On the day in question the Plaintiff was a passenger on a motor vehicle a Toyota Land Cruiser Utility registration No ZGA 672 owned by the State which was driven by a Leo Kipi an employee of the State. The driver stopped at an obstruction on the highway near Sangurap of two vehicles blocking the road. Instead of waiting for the other vehicles to move the driver decided to go off the side of the road to get around the other two vehicles. However the sides of the road were wet and slippery and the driver lost control and the vehicle overturned several times off the road and the plaintiff who was on the back was thrown off and severely injured. The driver was charged by the police for negligent driving although it appears the charges were never pressed through the court.
◆ ◆ ◆ ◆ ◆
## WHAT YOU NEED TO DO
A – Using the text on the vehicle accident, answer these questions:
(i) What was the registration number of the Toyota Land Cruiser Utility?
(ii) Near what place was the obstruction on the highway?
(iii) What did the police charge the driver for?
B – In the text on the vehicle accident, one sentence says that "the sides of the road were wet and slippery". Please list the four things that the rest of that sentence says happened to the driver, the vehicle and the plaintiff.
C – Does each statement agree with the text on the vehicle accident? Give yes or no for each, and quote the words that decide it.
(i) The driver waited until the other vehicles had moved.
(ii) The plaintiff was on the back of the vehicle.
(iii) The Toyota Land Cruiser Utility belonged to the State.
◆ ◆ ◆ ◆ ◆
{"compound": "Ru: the Ru(0001) surface with 1 Cu, 1 O and 1 H added, structure c6e89b", "method": "PBEsol", "energy from the start [eV]": -1.66}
1. Ac2FeInO6 in C2/m, monoclinic: r2SCAN+U electron mass (at 18° from the normal to the ab plane) 12 m_e, electron mass (along b) 24 m_e, electron mass (at 18° from a) 47 m_e
2. Sc3Al3C in Fd-3m, cubic: DFT-r2SCAN electrons per atom (filled shells, Sc 3d) 1.8, band centre from the Fermi level (filled shells, Sc 3d) -2.05 eV, electrons per atom (filled shells, Al 3p) 2.4, electrons per atom (filled shells, C 2p) 3.5, band centre from the Fermi level (filled shells, C 2p) -2.50 eV
3. Ni3IrGe4 in Pm, monoclinic: DFT-r2SCAN interband ε2 (0.5 eV) 47, interband ε2 (0.75 eV) 31, interband ε2 (1 eV) 27, interband ε2 (1.25 eV) 27, interband ε2 (1.5 eV) 25, interband ε2 (2 eV) 20
4. MnCo3B4 in Pm, monoclinic: DFT-r2SCAN net magnetic moment 0.28 μB/atom; vs lab value: Co0.75Mn0.25B (alloy, Pnma): saturation moment per atom = 0.2646 μB (VSM)
5. GeTe in P3m1, trigonal: r2SCAN+rVV10 mean Bader basin volume (Ge) 25.5 Å³, mean Bader basin volume (Te) 36.3 Å³
6. RuIrGe2 in Pmc21, orthorhombic: DFT-r2SCAN unscreened plasma energy of free electrons 2.88 eV, least unscreened plasma energy over polarisations 2.45 eV, lowest plasmon 21.43 eV, sunlight absorbed by an opaque piece 53 %, daylight through a 10 nm film 25 %, width of hyperbolic range 0.00 eV
7. Sc3Ru2Ge in P4/mmm, tetragonal: DFT-r2SCAN states at the Fermi level 0.36 per eV per atom
8. YbPd5Ga2 in I4/mmm: DFT-r2SCAN states at the Fermi level per eV per atom of its element (Yb 5d) 0.47, states at the Fermi level per eV per atom of its element (Yb 4f) 3.96, states at the Fermi level per eV per atom of its element (Pd 4d) 0.22, states at the Fermi level per eV per atom of its element (Ga 4s) 0.070, states at the Fermi level per eV per atom of its element (Ga 4p) 0.36
9. CsPuS2 in R-3m, rhombohedral: r2SCAN+rVV10 nearest neighbours (Pu–S) 2.82 Å, nearest neighbours (Cs–S) 3.49 Å
10. LaCu5In7 in Imm2, orthorhombic: DFT-r2SCAN mean Bader charge (La) 1.33 e, mean Bader charge (Cu) -0.24 e, mean Bader charge (In) -0.01 e
11. La3B2N4 in Immm, orthorhombic: DFT-r2SCAN (remark: metallic, and in good metals electrons carry most of the heat) electronic thermal conductivity by Wiedemann Franz at 300 K 23 W/(m K), bulk over shear modulus 1.83, longitudinal sound speed 6.23 km/s, transverse sound speed 3.51 km/s, mean sound speed 3.90 km/s, Debye temperature 479 K, minimum lattice thermal conductivity 1.3 W/(m K)
12. Cu2HfSe2S in C2/m: DFT-r2SCAN shear modulus 26.0 GPa, Young's modulus 67.7 GPa, Poisson ratio 0.30, density 6.79 g/cm³, hydrostatic bulk modulus 52.5 GPa, universal anisotropy index 0.77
◆ ◆ ◆ ◆ ◆
## RESULTS BY TASK
A –
(i) ZGA 672
(ii) Sangurap
(iii) Negligent driving

B –
- The driver lost control.
- The vehicle overturned several times off the road.
- The plaintiff was thrown off.
- The plaintiff was severely injured.

C –
(i) No: "Instead of waiting for the other vehicles to move"
(ii) Yes: "the plaintiff who was on the back"
(iii) Yes: "owned by the State"